• _TASK ITEM_
Your job with the data below is to output exactly the lines from the one holding "learned potential made" down to the one holding "stacking fault on", both included, and no others.

• _Stored data_
+-------+

Simulation summary

Experimentally, CdSe (P63mc) has a volume of 28.05 Å³/atom (diffraction). We ran r2SCAN+rVV10 on wurtzite cadmium selenide [P6₃mc] and found that its volume is 28.4 Å³/atom.
We ran r2SCAN on Au2ThF6 [P-62m] and found that its volume is 14.8 Å³/atom.
When AlIr₂Lu₂ [Immm] is calculated with PBEsol, the volume is 18.8 Å³/atom.
When F₆Rb₃Rh [Fm3̄m] is calculated with r2SCAN+rVV10, the volume is 18.6 Å³/atom.
When AgZnP [F-43m] is calculated with HSE06, the volume is 17.9 Å³/atom.
We ran r2SCAN on Li₃PtSi [R3m] and found that its volume is 13.8 Å³/atom.
When Ga₅Zr [Cmmm] is calculated with r2SCAN, the volume is 17.3 Å³/atom.
When Cl₁₅K₆Rb₄Tl₅ [C2/m] is calculated with r2SCAN, the volume is 28.3 Å³/atom.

{"compound": "bare m-HfO2(001) surface", "system": "ordered monolayer of the thiol C6H6S (R-SH → RS* + H*, R = phenyl, H* on a surface anion), molecular coverage 3.79 nm⁻², 2 per periodic cell", "method": "rev-vdW-DF2", "remark": "not checked against measurements", "ΔE_rxn per molecule (vs uncoated surface + gas, negative if favourable) [eV]": -1.67, "area-normalised energy of reaction between the uncoated substrate and the vapour (negative when exothermic) [eV/nm²]": -6.3}
{"compound": "aqueous [Au(C5H7O2)(H2O)]", "system": "linear, singlet, ligand bound by 1 C; ligand, in any protonation state: acetylacetonate", "method": "B3LYP-D4/C-PCM with no outer waters", "max. harmonic vib. freq. [cm-1]": 3795}
{"compound": "Hf0.5Zr0.5O2 in the tetragonal P42/nmc phase with 6.25% germanium substitution on the cation sublattice", "system": "polar-phase (111) in-plane lattice, ε∥ = -3%, this phase in its lowest-energy epitaxial orientation, single quasirandom Hf15Zr15Ge2O64 supercell", "method": "LDA", "remark": "not checked against measurements; the tetragonal cell is distorted, and is tetragonal only on average", "theoretical electronic band gap (counting any defect levels) [eV]": 4.12}
{"compound": "thermal ALD of Ru on Ru(0001) from RuCp2, then NH3", "system": "doses: 10 Pa for 2 s then 100 Pa for 10 s, with 5 s purges", "method": "a mean-field microkinetic model on optB88-vdW//rev-vdW-DF2 (worse than guessing on published processes)", "remark": "this model missed its lab check; the model has no sink for the precursor's carbon, so any that stays limits growth; no growth of Ru, with solid C favoured; that may be false, as this functional puts deposition too far uphill; not yet steady", "net growth per cycle (GPC) of Ru at 100 °C [atoms/nm²]": 0.00}
{"compound": "interstitial O2 in a-In2O3", "method": "HSE06", "remark": "a learned potential made the glass; not checked against measurements, and a related check on crystals missed", "standard deviation over sites beside voids of the effective correlation energy U [eV]": 0.59}
{"compound": "rutile TiO2", "space_group": "P42/mnm", "system": "vacancy of O, charge +1, spin 1/2, about Cs symmetry, nucleus: O with 3 Ti at 1.87 to 1.99 Å, 1.99 Å from the atom with the most spin", "method": "HSE06", "remark": "the defect's images may have set the spin's place; its structure isn't quite that of the measured centre", "oxygen-17 hyperfine interaction tensor eigenvalue closest to zero [MHz]": 0.35, "¹⁷O HFC principal value Aii (second largest in magnitude) [MHz]": 9.02, "¹⁷O principal hyperfine coupling constant (largest in magnitude) [MHz]": 11.2, "core contribution to the ¹⁷O Fermi contact term [MHz]": -1.30}
{"compound": "the gas-phase reaction InF(OH)2 → In(OH)2 + F", "method": "ωB97M-V//PBE0-D3(BJ)", "remark": "not checked against measurements", "bond strength as the dissociation enthalpy at T = 298 K [kJ/mol]": 448.4, "Gibbs energy change on reaction at 298 K and 1 bar [kJ/mol]": 409, "Gibbs energy change on reaction at 500 K and 1 bar [kJ/mol]": 381, "Gibbs energy change on reaction at 700 K and 1 bar [kJ/mol]": 353}
{"compound": "the reaction Si3H8* → SiH3SiH2* + SiH3* on Si-terminated C54-TiSi2(111) precovered with 8.8 Si per nm²", "system": "1.36 nm² cell", "method": "RPBE//rev-vdW-DF2", "remark": "not checked against measurements", "reaction energy relative to isolated adsorbed species, without coadsorbate interactions [eV]": -0.87}
{"compound": "zinc blende Ga0.75Sc0.25N with In on 16.7% of the cation sites", "system": "stress-free, one quasi-random Ga28Sc12In8N48 cell", "method": "r2SCAN+rVV10", "effective coordination number of N": 3.9, "d_mean(N), bond length [Å]": 2.010}
{"compound": "gallium(III) antimonide", "space_group": "F-43m, no. 216", "system": "intrinsic stacking fault on (111), εzz = +3% (z ∥ plane normal), enthalpy at the corresponding fixed σzz", "method": "PBEsol on r2SCAN geometries", "remark": "not checked against measurements", "fault energy per unit area [mJ/m²]": 38.9}
{"compound": "AuInY", "space_group": "P-62m, no. 189", "system": "r2SCAN-relaxed structure", "method": "HSE06", "ballistic conductance per unit area across the (0001) plane [×10¹⁵ S/m²]": 0.504, "ballistic conductance per unit area across the (10-10) plane [×10¹⁵ S/m²]": 0.148, "ballistic conductance per unit area across the (11-20) plane [×10¹⁵ S/m²]": 0.143, "ballistic conductance per unit area across the (10-11) plane [×10¹⁵ S/m²]": 0.456}
{"compound": "Ga dangling bond (backed by three As) with added H near the interface of Al2O3 on In0.5Ga0.5As(110)", "system": "0.8-Å depth in In0.5Ga0.5As relative to interface 2, where the lower (110) face of In0.5Ga0.5As meets Al2O3", "method": "r2SCAN", "remark": "one site in one model; this method missed its lab check", "gallium-hydrogen bond length, charge state 0 [Å]": 1.570, "harmonic Ga-H stretch frequency at charge 0 [cm-1]": 1864, "anharmonic Ga–H stretching frequency, charge state 0 [cm-1]": 1800, "harmonic Ga–deuterium stretch wavenumber, q = 0 [cm-1]": 1328, "anharmonically corrected Ga-D stretch wavenumber for charge state 0 [cm-1]": 1295}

| Crystal | Space group | Functional | Average distance from Hg to its 5 nearest neighbors [Å] |
|---|---|---|---|
| Sr2Zn3HgAl4 | Amm2, orthorhombic | r2SCAN | 2.741 |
DFT results

crystal	space group	theory	vibrational frequency with the highest IR intensity [1/cm]	absolute infrared intensity of the most intense band [km/mol]	total infrared absorption intensity [km/mol]	highest polar longitudinal optical phonon frequency [1/cm]
ScGaTeO6	P-31c	r2SCAN	508	1686	7863	761
rhombohedral Ba9Y2Si6O24	R-3, no. 148	r2SCAN	832	6784	29785	1060
orthorhombic Ca3In2As4	Pnnm, no. 58	r²SCAN+rVV10 and r²SCAN	192	611	3114	260
Ba3Si2B6O16	P-1	r2SCAN	928	3357	23011	1448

Simulation summary

With r2SCAN meta-GGA, we obtain for a Bi dopant on a Sn site (Bi_{Sn}) in Ba₂Zn₂GeSn in No. 187 (1 in 4) a density of states N(E) averaged over approximately E_F ± 0.4 eV of 0.368 states/eV per atom.

With DFT (PBEsol), we obtain for the (110) surface of BaO6Br2 in C2/c (12.3 Å film) an electron affinity χ of 2.62 eV.

Calculations on an Au dopant on a Be site (Au_{Be}) in Zn₂Be₂STe₃ in No. 115 (1 in 8) with HSE06 hybrid DFT yield a calculated maximum bandgap in the neighbourhood of the Fermi energy of 1.790 eV and a calculated HOMO-LUMO energy gap ΔE_HL of 0.000 eV.

With HSE06 hybrid DFT, we obtain for a (100) slab of BiCaLi in No. 62 (3.8 Å film) a calculated energy gap of 1.38 eV.

Calculations on a (101̄0) slab of Al₃FeZr₃Si₂ in No. 189 (22.8 Å film) with vdW-DF3-opt2 yield a WF of 3.88 eV.

With HSE06 hybrid DFT, we obtain for Sn₅Ag in No. 69 a density of states N(E) averaged over approximately E_F ± 0.4 eV of 0.375 states/eV per atom.

Calculations on a neutral Ge-on-Ca antisite in Ca2RuNiGe2 in P-4m2 (24-atom cell, from the pure elements) with HSE06 hybrid DFT (remark: doubtful: it includes the strain energy of another functional's geometry) yield a ΔE_f of 1.41 eV.

With HSE06 hybrid DFT, we obtain for Sn₂Zn₂P₃As in No. 5 a calculated maximum bandgap in the neighbourhood of the Fermi energy of 1.447 eV and a calculated HOMO-LUMO energy gap ΔE_HL of 1.447 eV.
Within DFT (r2SCAN), the Mn4FeGa (100) surface (space group Cmmm) (slab: large) is found to have a C adsorption energy (r2SCAN) of 1.05 eV, an O adsorption energy (r2SCAN) of -1.64 eV and a carbon adsorption energy minus oxygen adsorption energy with the r2SCAN meta-GGA functional of 2.69 eV.
Within DFT (r2SCAN), the Co4Ga3Sn (0001) surface (space group R-3m) (slab: large) is found to have a C adsorption energy (r2SCAN) of 2.296 eV.
The (10-11) surface of Mo3S4 (space group R-3) (slab: large) was studied in DFT (r2SCAN), where its C adsorption energy (r2SCAN) equals 3.93 eV, its O adsorption energy (r2SCAN) equals 0.35 eV and its carbon adsorption energy minus oxygen adsorption energy with the r2SCAN meta-GGA functional equals 3.579 eV.
the BaPd3Sn2 (11-21) surface (space group P6mm) (slab: large) was studied in DFT (r2SCAN), where its C adsorption energy (r2SCAN) equals 3.31 eV, its O adsorption energy (r2SCAN) equals -0.37 eV and its carbon adsorption energy minus oxygen adsorption energy with the r2SCAN meta-GGA functional equals 3.675 eV.
Within DFT (r2SCAN), the MnCoAl2 (102) surface (space group P4/mmm) is found to have a C adsorption energy (r2SCAN) of 2.518 eV, a r2SCAN-calculated adsorption energy E_ads for CH3 of 0.36 eV and a difference in adsorption energy (C minus CH3) at the r2SCAN level of 2.16 eV.
the Co2ZrSn (102) surface (space group P4/mmm) (slab: large) was studied in DFT (r2SCAN), where its C adsorption energy (r2SCAN) equals 1.838 eV, its r2SCAN-calculated adsorption energy E_ads for CH3 equals -0.50 eV and its difference in adsorption energy (C minus CH3) at the r2SCAN level equals 2.34 eV.
The (111) surface of L12 Pt3Sn (space group Pm-3m) was studied in DFT (r2SCAN), where its C adsorption energy (r2SCAN) equals 2.512 eV, its r2SCAN-calculated adsorption energy E_ads for CH3 equals 0.40 eV and its difference in adsorption energy (C minus CH3) at the r2SCAN level equals 2.12 eV.
Within DFT (r2SCAN), NiPd3S4 (space group P42/m) is found to have a C adsorption energy (r2SCAN) of 3.243 eV and a difference in adsorption energy (C minus CH3) at the r2SCAN level of 2.78 eV.
the HfTaC2 (10-14) surface (space group R-3m) (slab: large) was studied in DFT (r2SCAN), where its C adsorption energy (r2SCAN) equals 3.22 eV, its F adsorption energy (r2SCAN) equals -1.47 eV and its carbon adsorption energy minus fluorine adsorption energy with the r2SCAN meta-GGA functional equals 4.68 eV.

+-------+

• _OUTPUT OF THE TASK_
{"compound": "interstitial O2 in a-In2O3", "method": "HSE06", "remark": "a learned potential made the glass; not checked against measurements, and a related check on crystals missed", "standard deviation over sites beside voids of the effective correlation energy U [eV]": 0.59}
{"compound": "rutile TiO2", "space_group": "P42/mnm", "system": "vacancy of O, charge +1, spin 1/2, about Cs symmetry, nucleus: O with 3 Ti at 1.87 to 1.99 Å, 1.99 Å from the atom with the most spin", "method": "HSE06", "remark": "the defect's images may have set the spin's place; its structure isn't quite that of the measured centre", "oxygen-17 hyperfine interaction tensor eigenvalue closest to zero [MHz]": 0.35, "¹⁷O HFC principal value Aii (second largest in magnitude) [MHz]": 9.02, "¹⁷O principal hyperfine coupling constant (largest in magnitude) [MHz]": 11.2, "core contribution to the ¹⁷O Fermi contact term [MHz]": -1.30}
{"compound": "the gas-phase reaction InF(OH)2 → In(OH)2 + F", "method": "ωB97M-V//PBE0-D3(BJ)", "remark": "not checked against measurements", "bond strength as the dissociation enthalpy at T = 298 K [kJ/mol]": 448.4, "Gibbs energy change on reaction at 298 K and 1 bar [kJ/mol]": 409, "Gibbs energy change on reaction at 500 K and 1 bar [kJ/mol]": 381, "Gibbs energy change on reaction at 700 K and 1 bar [kJ/mol]": 353}
{"compound": "the reaction Si3H8* → SiH3SiH2* + SiH3* on Si-terminated C54-TiSi2(111) precovered with 8.8 Si per nm²", "system": "1.36 nm² cell", "method": "RPBE//rev-vdW-DF2", "remark": "not checked against measurements", "reaction energy relative to isolated adsorbed species, without coadsorbate interactions [eV]": -0.87}
{"compound": "zinc blende Ga0.75Sc0.25N with In on 16.7% of the cation sites", "system": "stress-free, one quasi-random Ga28Sc12In8N48 cell", "method": "r2SCAN+rVV10", "effective coordination number of N": 3.9, "d_mean(N), bond length [Å]": 2.010}
{"compound": "gallium(III) antimonide", "space_group": "F-43m, no. 216", "system": "intrinsic stacking fault on (111), εzz = +3% (z ∥ plane normal), enthalpy at the corresponding fixed σzz", "method": "PBEsol on r2SCAN geometries", "remark": "not checked against measurements", "fault energy per unit area [mJ/m²]": 38.9}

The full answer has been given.